The film stars Ernest Borgnine
and Betsy Blair. The basic plot is about Marty Piletti, an Italian-American
butcher who lives in The Bronx with his mother.
Unmarried at 34, the good-natured
but socially awkward Marty faces constant badgering from family and friends to
settle down, as they point out that all his brothers and sisters are already
married, most of them with children.
Not averse to marriage but
disheartened by his lack of prospects, Marty has reluctantly resigned himself
to bachelorhood.
After being harassed by his
mother into going to the Stardust Ballroom one Saturday night, Marty connects
with Clara, a plain science teacher at Benjamin Franklin High School, who is quietly
weeping on the roof after being callously abandoned at the ballroom by her
blind date. They spend the evening together dancing, walking the busy streets,
and talking in a diner. Marty eagerly spills out his life story and ambitions,
and they encourage each other. He brings Clara to his house and they awkwardly
express their mutual attraction, shortly before his mother returns. Marty takes
her home by bus, promising to call her at 2:30 the next afternoon, after Mass.

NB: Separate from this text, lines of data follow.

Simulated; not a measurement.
{"formula": "TlHgSbTe3", "space_group": "Cmc2_1", "property": "electric field gradients and quadrupole couplings", "method": {"name": "r²SCAN+rVV10", "program": "dft", "known_error": "In our tests on 74 crystals, 83 quadrupole couplings of various elements lay typically 10% from the measured ones, and within 25% four times in five, though small ones can be far off."}, "notes": ["The gradients are for atoms at rest. Vzz is the tensor's principal value of largest size. A coupling is the size of eQVzz/h, for the isotope's tabulated quadrupole moment Q (Stone, IAEA, INDC(NDS)-0833, 2021). A site's number counts its element's sites in the structure's order. The gradients are calculated with harder PAW data than usual, which can change the gradients at elements other than Hg by about a tenth.", "Spin–orbit coupling is left out, which can move the gradients at and beside Tl, Hg, Sb and Te. In our tests it moved some heavy elements' by next to nothing, and Bi's in Bi₂Se₃ by over half.", "The remaining notes are on the crystal's structure and ground state.", "The ground state's two gaps alone don't show whether spin–orbit coupling has inverted the bands.", "Without spin–orbit coupling, a narrow gap in r²SCAN+rVV10 of a compound of Sb, Te, Hg or Tl can be too wide as well as too narrow.", "With spin–orbit coupling a gap in r²SCAN+rVV10 is usually too narrow, unless the bands are inverted, so it needn't be nearer the real one than the gap without."], "caution": "Some of these results are doubtful; see the notes after them.", "structure": {"cell": {"a": 4.493, "b": 14.68, "c": 11.668}, "sites": [["Tl", "4a", 0, 0.2415, 0], ["Hg", "4a", 0, 0.4532, 0.4807], ["Sb", "4a", 0, 0.0119, 0.7261], ["Te", "4a", 0, 0.0786, 0.4895], ["Te", "4a", 0, 0.351, 0.2788], ["Te", "4a", 0, 0.3644, 0.694]], "relaxed_in": "r²SCAN+rVV10", "starting_structure": "a calculated one, made by putting other elements into a structure from the Materials Project or the Crystallography Open Database and relaxing it with the learned potential PET-OMat"}, "values": {"sites": {"Tl": {"Vzz_1e21_V_per_m2": 3.15, "asymmetry": 0.01}, "Sb": {"Vzz_1e21_V_per_m2": -2.18, "asymmetry": 0.95, "isotope": "121Sb", "quadrupole_coupling_size_MHz": 28.6, "highest_NQR_line_MHz": 7.62}, "Te1": {"Vzz_1e21_V_per_m2": 21.7, "asymmetry": 0.03}, "Te2": {"Vzz_1e21_V_per_m2": -12.7, "asymmetry": 0.82}, "Te3": {"Vzz_1e21_V_per_m2": 12.5, "asymmetry": 0.72}}}, "ground_state": {"method": "r²SCAN+rVV10", "program": "dft", "energy_above_hull_meV_per_atom": 19, "magnetic_order": "none"}, "notes_on_the_results": {"notes": ["Where the asymmetry is near 1, Vzz's sign and axis say little."]}, "run_times": {"this_property": ["r²SCAN+rVV10 single point with electric field gradients (12 atoms, 120 k-points, 800 eV cutoff): 2.5 min on 4 vCPUs (Intel Xeon)."]}}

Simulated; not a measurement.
{"formula": "MnRh2O4", "space_group": "Fd-3m", "property": "electronic permittivity and Born charges", "method": {"name": "HSE06 perturbation theory, with the ions held, on the structure from r²SCAN+U (U = 1.7 eV on Mn), in its magnetic order", "program": "dft", "known_error": "In our tests of HSE06 on 15 magnetic insulators, beside four in which it gave no value or didn't finish, the electronic permittivity was typically 6% from the measured one, and no crystal's mean error was much over 10%, except in two compounds of Eu, whose values were 20 and 51% too high."}, "notes": ["The indices and the reflectance, at normal incidence, hold well below the gap and above the vibrations, and the polarisability is by Clausius and Mossotti's relation.", "Tensors have x along a and y in the plane of a and b, and a Born tensor is that of the atom at its site's listed position, with a row for each direction of the field.", "The structure's stability wasn't tested in HSE06.", "The remaining notes are on the crystal's structure and ground state.", "In our tests on oxides, the gap in r²SCAN with a U missed measured ones by 0.5 eV on average, and was about as often too wide as too narrow.", "r²SCAN+U can choose the wrong magnetic order, or give one to a crystal that really has none."], "caution": "Some of these results are doubtful; see the notes after them.", "structure": {"origin_choice": 2, "cell": {"a": 8.634}, "sites": [["Mn", "8a", 0.125, 0.125, 0.125], ["Rh", "16d", 0.5, 0.5, 0.5], ["O", "32e", 0.2627, 0.2627, 0.2627]], "relaxed_in": "r²SCAN+U (U = 1.7 eV on Mn)", "starting_structure": "a calculated one from the Materials Project"}, "values": {"electronic_permittivity": 5.76, "refractive_index": 2.4, "principal_refractive_indices": [2.4, 2.4, 2.4], "birefringence": 0.0, "reflectance_below_the_gap": 0.17, "electronic_polarisability_Å3_per_formula_unit": 11.8, "electronic_permittivity_tensor": [[5.76, 0, 0], [0, 5.76, 0], [0, 0, 5.76]], "born_charges_e": [{"site": "Mn", "mean": 2.42}, {"site": "Rh", "mean": 2.8, "tensor": [[2.8, 0.72, 0.72], [0.72, 2.8, 0.72], [0.72, 0.72, 2.8]]}, {"site": "O", "mean": -2.01, "tensor": [[-2.01, 0.05, 0.05], [0.05, -2.01, 0.05], [0.05, 0.05, -2.01]]}]}, "ground_state": {"method": "r²SCAN+U", "program": "dft", "energy_above_hull_meV_per_atom": 0, "magnetic_order": "antiferromagnetic"}, "notes_on_the_results": {"notes": ["Where the gap without exact exchange is narrow or closed, as it is here, HSE06's electronic permittivity can be far off."]}, "run_times": {"this_property": ["HSE06 single point (14 atoms, 4×4×4 k-mesh, spin-polarised): 44 s on 16 vCPUs (AMD EPYC).", "HSE06 DFPT permittivity and Born charges with their ground state (14 atoms, 4×4×4 k-mesh, 4×4×4 k-mesh for the field's response in a reduced basis, 2×2×2 k-mesh for the exact exchange in that response, spin-polarised): 9.2 min on 32 vCPUs (AMD EPYC).", "Together these used 5.1 vCPU-hours."]}}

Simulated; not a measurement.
{"formula": "Pd14CuSn", "space_group": "Amm2", "property": "Bader charges", "method": {"name": "r²SCAN, with Bader's analysis of the density", "program": "our DFT code", "known_error": "In our tests on over 100 crystals, our DFT code's and VASP's mean charges of an element differed by 0.01 e in the median, and by about 0.3 e at most, in perchlorates, where our DFT code's match a calculation with all the electrons."}, "notes": ["Sites are numbered by element in the order of the structure's list, and are given only where an element's atoms differ by 0.05 e or more.", "A Bader charge is not an oxidation state: in a salt it's usually smaller, and in an alloy it also counts how the atoms share the space.", "Our own script averages the atoms' charges, and gives any maximum of the density on a bond between two like atoms of a non-metal or metalloid to those atoms.", "Electrons between the atoms, as in an electride, count as an atom's unless the density has a maximum there.", "The values leave out spin–orbit coupling."], "caution": "The crystal's structure or ground state is in some doubt; see the notes after the results.", "structure": {"cell": {"a": 9.058, "b": 5.582, "c": 9.516}, "sites": [["Pd", "2a", 0, 0, 0.0005], ["Pd", "2a", 0, 0, 0.5], ["Pd", "4c", 0.2481, 0, 0.6698], ["Pd", "4c", 0.251, 0, 0.171], ["Pd", "4d", 0, 0.249, 0.2509], ["Pd", "4e", 0.5, 0.2501, 0.5942], ["Pd", "8f", 0.2552, 0.2477, 0.4192], ["Cu", "2b", 0.5, 0, 0.3411], ["Sn", "2b", 0.5, 0, 0.8419]], "relaxed_in": "r²SCAN", "starting_structure": "a calculated one from the Alexandria database"}, "values": {"mean_charges_e": {"Pd": -0.08, "Cu": 0.24, "Sn": 0.89}, "charges_of_unlike_sites_e": {"Pd1": -0.01, "Pd2": -0.03, "Pd3": -0.07, "Pd4": -0.04, "Pd5": -0.02, "Pd6": -0.19, "Pd7": -0.11}, "mean_basin_volumes_Å3": {"Pd": 15.3, "Cu": 11.6, "Sn": 14.8}}, "ground_state": {"method": "r²SCAN", "program": "our DFT code", "energy_above_hull_meV_per_atom": 32, "magnetic_order": "ferromagnetic", "kind_of_order_is_decided_in_this_method": false}, "notes_on_the_results": {"notes": ["The remaining notes are on the crystal's structure and ground state.", "The magnetic order is undecided, since the lowest states are too close to rank with confidence. DFT often gives a metal weak moments that the real one lacks, so this one's may not be real."]}, "run_times": {"this_property": ["Our DFT code, r²SCAN single point with Bader charges (16 atoms, 960 k-points, spin-polarised): 5.0 min on 16 vCPUs (Intel Xeon)."]}}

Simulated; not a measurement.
{"formula": "ZrIrSn", "space_group": "P-62m", "property": "surface energy and work function", "of": {"face": "(0 0 0 1)", "terminations": ["Ir2Sn3, with Zr3Ir at 1.87 Å beneath it as cut", "Zr3Ir, with Ir2Sn3 at 1.87 Å beneath it as cut"]}, "method": {"name": "r²SCAN on a slab", "program": "dft", "known_error": "In our r²SCAN tests, work functions were 0.2 eV too low on average and up to 0.7 (37 faces of 16 crystals), and five elements' mean surface energies within 21% of measurement; compounds' are untested."}, "notes": ["The surface stress is rough: in our test on one face of a metal, it went from 0.8 to 1.9 N/m with the mesh and the thickness.", "The cut breaks 19.4 Zr–Sn (3.10 to 3.17 Å), 13.0 Zr–Ir (2.92 Å), 6.5 Ir–Sn (2.70 Å) and 6.5 Zr–Zr (3.75 Å) bonds per nm², for the two new faces together.", "The slab's two sides differ, so its energy and stress are their means, and any pair of numbers is in the order of the terminations.", "The slab is bare and stoichiometric. A learned potential (PET-OMat) chose its cut and starting positions, from which r²SCAN relaxed it, with its middle held. A reconstruction may have been missed, and no other thickness was tried.", "The values leave out spin–orbit coupling.", "The remaining notes are on the crystal's structure and ground state.", "A real form can lie above another if it is made at high pressure or temperature. DFT can also misrank two forms, as r²SCAN puts rutile above anatase, and hcp Co above bcc."], "values": {"mean_surface_energy_J_per_m2": 1.82, "work_function_eV": [4.62, 3.47], "mean_tensile_surface_stress_averaged_over_directions_N_per_m": 0.4, "outer_atoms_move_out_from_slab_middle_A": [{"Ir": -0.5, "Sn": 0.08}, {"Zr": -0.09, "Ir": -0.04}]}, "structure": {"cell": {"a": 7.314, "c": 3.745}, "sites": [["Zr", "3f", 0.3956, 0, 0], ["Ir", "1a", 0, 0, 0], ["Ir", "2d", "1/3", "2/3", 0.5], ["Sn", "3g", 0.7336, 0, 0.5]], "relaxed_in": "r²SCAN", "starting_structure": "a measured one from the Crystallography Open Database", "slab": {"atoms": 27, "thickness_A": 11.2, "surface_cell": {"a": 7.31, "b": 7.31, "gamma": 120.0}}}, "ground_state": {"method": "r²SCAN", "program": "dft", "energy_above_hull_meV_per_atom": 18, "magnetic_order": "none"}, "notes_on_the_results": {"notes": ["The remaining notes are on the crystal's structure and ground state.", "The crystal lies 18 meV per atom above another structure of this formula, one from the Materials Project in space group P-62c."]}, "run_times": {"this_property": ["The learned potential PET-OMat, first guess at the structure, which DFT may not use (9 atoms): 8 s on 4 vCPUs (Intel Xeon).", "The learned potential PET-OMat, screening and relaxations of candidate slabs, 3 runs (at most 112 atoms): from 24 s (1 face) to 4.8 min (11 faces) on 16 vCPUs, summing to 5.9 min.", "r²SCAN relaxation in a fixed cell (36 atoms, 25 k-points, cell with vacuum, 6 steps): 6 s on one H100 GPU.", "r²SCAN relaxation in a fixed cell, 2 runs (cell with vacuum, 5 steps): 20 s (27 atoms, 25 k-points) and 26 s (18 atoms, 50 k-points) on 16 vCPUs (AMD EPYC).", "r²SCAN single point, 4 runs: from 29 s (9 atoms, 1,152 k-points) to 4.1 min (36 atoms, 49 k-points, cell with vacuum) on 4 vCPUs, summing to 9.3 min.", "r²SCAN single point, 2 runs (cell with vacuum): 22 s (27 atoms, 64 k-points) and 27 s (18 atoms, 120 k-points) on 16 vCPUs (AMD EPYC).", "Together these used 2.6 vCPU-hours and 6 s of an H100.", "These runs were for 3 cuts of its faces together."]}}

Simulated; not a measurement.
{"formula": "Rb6VCl8", "space_group": "Fm-3m", "property": "Bader charges", "method": {"name": "r²SCAN+U+rVV10 (U = 1 eV on V), with Bader's analysis of the density", "program": "our DFT code", "known_error": "In our tests on over 100 crystals, our DFT code's and VASP's mean charges of an element differed by 0.01 e in the median, and by about 0.3 e at most, in perchlorates, where our DFT code's match a calculation with all the electrons."}, "notes": ["A Bader charge is not an oxidation state: in a salt it's usually smaller, and in an alloy it also counts how the atoms share the space.", "Our own script averages the atoms' charges, and gives any maximum of the density on a bond between two like atoms of a non-metal or metalloid to those atoms.", "The remaining notes are on the crystal's structure and ground state.", "In our tests on five chlorides and bromides, the gap in r²SCAN with a U was up to 1.5 eV too narrow.", "r²SCAN+U+rVV10 can choose the wrong magnetic order, or give one to a crystal that really has none."], "caution": "The crystal's structure or ground state is in some doubt; see the notes after the results.", "values": {"mean_charges_e": {"Rb": 0.86, "V": 1.46, "Cl": -0.82}, "mean_basin_volumes_Å3": {"Rb": 28.0, "V": 12.1, "Cl": 35.3}}, "structure": {"cell": {"a": 12.825}, "sites": [["Rb", "24d", 0, 0.25, 0.25], ["V", "4a", 0, 0, 0], ["Cl", "8c", 0.25, 0.25, 0.25], ["Cl", "24e", 0.1997, 0, 0]], "relaxed_in": "r²SCAN+U+rVV10 (U = 1 eV on V)", "starting_structure": "a guess, made by putting other elements into another crystal's structure, and relaxing or resizing it with learned potentials"}, "ground_state": {"method": "r²SCAN+U+rVV10", "program": "our DFT code", "energy_above_hull_meV_per_atom": 42, "magnetic_order": "ferromagnetic", "kind_of_order_is_decided_in_this_method": false}, "notes_on_the_results": {"notes": ["The basins leave out 12% of the cell, where the density is under 0.001 electrons per bohr³.", "The remaining notes are on the crystal's structure and ground state.", "The magnetic order is undecided, since the lowest states are too close to rank with confidence. The spins lie 9.1 Å or more apart and hardly couple, so they would be paramagnetic at all but the lowest temperatures."]}, "run_times": {"this_property": ["Our DFT code, r²SCAN+U+rVV10 single point with Bader charges (15 atoms, 4×4×4 k-mesh, spin-polarised): 72 s on 4 vCPUs (Intel Xeon)."]}}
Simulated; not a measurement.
{"formula": "TiSnO3", "space_group": "P2_1/m", "property": "band gap", "method": {"name": "HSE06, without phonons or spin–orbit coupling, but for the values that name the coupling", "program": "dft", "known_error": "In our tests on 25 oxides of early transition metals to which it gave 2 to 4 eV, HSE06 missed the measured gap, mostly an edge of absorption, by 0.4 eV on average, and was usually too wide."}, "notes": ["HSE06's band edges were sought on its k-mesh, at points where the ground state's bands lie at or near their edges, and where its own levels pointed to a narrower gap. So a place that symmetry doesn't fix is usually taken from those bands, and is only rough.", "The change that spin–orbit coupling makes to the gap is from HSE06 made self-consistent with it.", "Coordinates of k are in the reciprocal axes of the conventional cell."], "structure": {"cell": {"a": 6.151, "b": 3.658, "c": 6.702, "beta": 111.4}, "sites": [["Ti", "2e", 0.0178, 0.25, 0.1936], ["Sn", "2e", 0.4196, 0.25, 0.7225], ["O", "2e", 0.0532, 0.25, 0.902], ["O", "2e", 0.3091, 0.25, 0.3865], ["O", "2e", 0.8059, 0.25, 0.3269]], "relaxed_in": "r²SCAN+rVV10", "starting_structure": "a calculated one from the Alexandria database"}, "values": {"band_gap_eV": 3.09, "gap_type": "indirect", "valence_top_at": "zone-boundary point k = (0.5, 0, 0)", "conduction_bottom_at": "zone-boundary point k = (0.5, 0, −0.5)", "least_direct_gap_eV": 3.21, "least_direct_gap_at": "near k = (0.47, 0.11, 0)", "band_gap_with_spin_orbit_eV": 3.08, "least_direct_gap_with_spin_orbit_eV": 3.2}, "measured": ["Measured on TiSnO3 (R-3): band gap 1.82 eV (powder, diffuse reflectance)."], "ground_state": {"method": "r²SCAN+rVV10", "program": "dft", "energy_above_hull_meV_per_atom": 68, "band_gap_eV": 2.23, "band_gap_with_spin_orbit_eV": 2.22, "magnetic_order": "none"}, "notes_on_the_results": {"notes": ["The remaining notes are on the crystal's structure and ground state.", "Another structure of this formula, one from the Materials Project in space group R-3, lies 41 meV per atom below the crystal."]}, "run_times": {"this_property": ["HSE06 single point with band energies, 2 runs (10 atoms): 10 s (45 k-points, bands at 3 k-points) and 11 s (80 k-points, bands at 6 k-points) on 16 vCPUs (AMD EPYC).", "HSE06+SOC single point with band energies (10 atoms, 45 k-points, bands at 3 k-points): 63 s on 16 vCPUs (AMD EPYC).", "Together these used 22 vCPU-minutes."]}}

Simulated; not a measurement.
{"formula": "Pd4Pt2Au", "space_group": "C2/m", "property": "electric field gradients and quadrupole couplings", "method": {"name": "r²SCAN", "program": "our DFT code", "known_error": "In our tests on 74 crystals, none a known magnet or with a U, 83 quadrupole couplings lay typically 10% from the measured ones, but small ones can be far off, and in four salts with nearly degenerate d orbitals Fe's Mössbauer splittings were mostly 1.6 to 3 times too large."}, "notes": ["The gradients are for atoms at rest. Vzz is the tensor's principal value of largest size. A coupling is the size of eQVzz/h, for the isotope's tabulated quadrupole moment Q (Stone, IAEA, INDC(NDS)-0833, 2021). A site's number counts its element's sites in the structure's order. The gradients are calculated with harder PAW data than usual, which can change the gradients at elements other than Au by about a tenth.", "Spin–orbit coupling is left out, which can move the gradients at and beside Pt and Au. In our tests it moved some heavy elements' by next to nothing, and Bi's in Bi₂Se₃ by over half.", "The gradients are those of the magnetic state, whose order, uneven filling of the orbitals or slight distortion can give a site a gradient or an asymmetry that the structure's symmetry forbids. Where it makes a site's atoms differ, the largest is given. An NQR line leaves out the hyperfine field of that order, which would split it."], "caution": "Some of these results are doubtful; see the notes after them.", "structure": {"cell": {"a": 8.776, "b": 3.939, "c": 6.289, "beta": 98.44}, "sites": [["Pd", "4i", 0.2848, 0, 0.8545], ["Pd", "4i", 0.4289, 0, 0.2893], ["Pt", "4i", 0.1441, 0, 0.4317], ["Au", "2a", 0, 0, 0]], "relaxed_in": "r²SCAN", "starting_structure": "a calculated one from the Alexandria database"}, "values": {"sites": {"Pd1": {"Vzz_1e21_V_per_m2": -1.43, "asymmetry": 0.82, "isotope": "105Pd", "quadrupole_coupling_size_MHz": 22.8, "highest_NQR_line_MHz": 6.21}, "Pd2": {"Vzz_1e21_V_per_m2": -1.31, "asymmetry": 0.95, "isotope": "105Pd", "quadrupole_coupling_size_MHz": 20.9, "highest_NQR_line_MHz": 5.58}}}, "ground_state": {"method": "r²SCAN", "program": "our DFT code", "energy_above_hull_meV_per_atom": 25, "magnetic_order": "ferromagnetic", "kind_of_order_is_decided_in_this_method": false}, "notes_on_the_results": {"notes": ["By Löwdin's projections, Au's d orbitals hold 9.69 electrons, and dxy + dx²−y² − (dxz + dyz)/2 − dz² is +0.02, with z along the axis of Vzz. These counts move charge from anions to cations, so they compare only between sites with like neighbours, and to about 0.03 electron. A positive imbalance makes Vzz more positive, but uneven p orbitals, which aren't counted, often outweigh it.", "The gradient at Pd1, Pd2 and Pt is what is left of large parts that cancel. In our repeats of gradients over 0.3 × 10²¹ V/m² that passed our other checks, our DFT code's and VASP's sizes differed by over a quarter at 3 of 36 sites of Pd and 12 of 55 of Pt.", "At Pd1, Pd2 and Pt, a coarser mesh of k-points may change the gradient by up to a quarter, or by 0.04 × 10²¹ V/m² where it is small.", "Where the asymmetry is near 1, Vzz's sign and axis say little.", "The remaining notes are on the crystal's structure and ground state.", "The magnetic order is undecided, since the lowest states are too close to rank with confidence. DFT often gives a metal weak moments that the real one lacks, so this one's may not be real.", "The moments vanish in a run with spin–orbit coupling, so the magnetic order that is given may exist only without it."]}, "run_times": {"this_property": ["Our DFT code, r²SCAN single point with electric field gradients, 2 runs (7 atoms, spin-polarised, 800 eV cutoff): 2.9 min (1,920 k-points) and 4.5 min (3,750 k-points) on 16 vCPUs (AMD EPYC).", "Our DFT code, r²SCAN single point (7 atoms, 810 k-points, spin-polarised): 51 s on 16 vCPUs (AMD EPYC).", "Together these used 2.2 vCPU-hours."]}}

Overjoyed on his way back home, he punches the bus stop sign and weaves between
the cars, looking for a cab instead.
That night, back in the same
lonely rut, Marty realizes that he is giving up a woman whom he not only likes,
but who makes him happy. Over the objections of his friends, he dashes to a
phone booth to call Clara, who is disconsolately watching television with her
parents. When his friend asks what he's doing, Marty bursts out saying: You
don't like her, my mother don't like her, she's a dog and I'm a fat, ugly man!
Well, all I know is I had a good time last night! I'm gonna have a good time
tonight! If we have enough good times together, I'm gonna get down on my knees
and I'm gonna beg that girl to marry me! If we make a party on New Year's, I
got a date for that party. You don't like her? That's too bad!
Marty closes the phone booth's
door when Clara answers the phone. In the last line of the film, he tentatively
says "Hello...Hello, Clara?"
The film won Academy Awards for Best
Motion Picture, Best Director, Best Actor, and Best Screenplay, as well as (British) Best Foreign Actor, Best Foreign
Actress, Palme d'Or at the Cannes Fil Festival, Directors Guild of America
Awards Outstanding Directorial
Achievement in Motion Pictures, Golden Globe Awards-Best Actor in a Motion
Picture – Drama and the Writers Guild of America Awards Best Written American Drama. In 1994, Marty was deemed
"culturally, historically or aesthetically significant" and selected
for preservation in the Library of Congress' National Film Registry.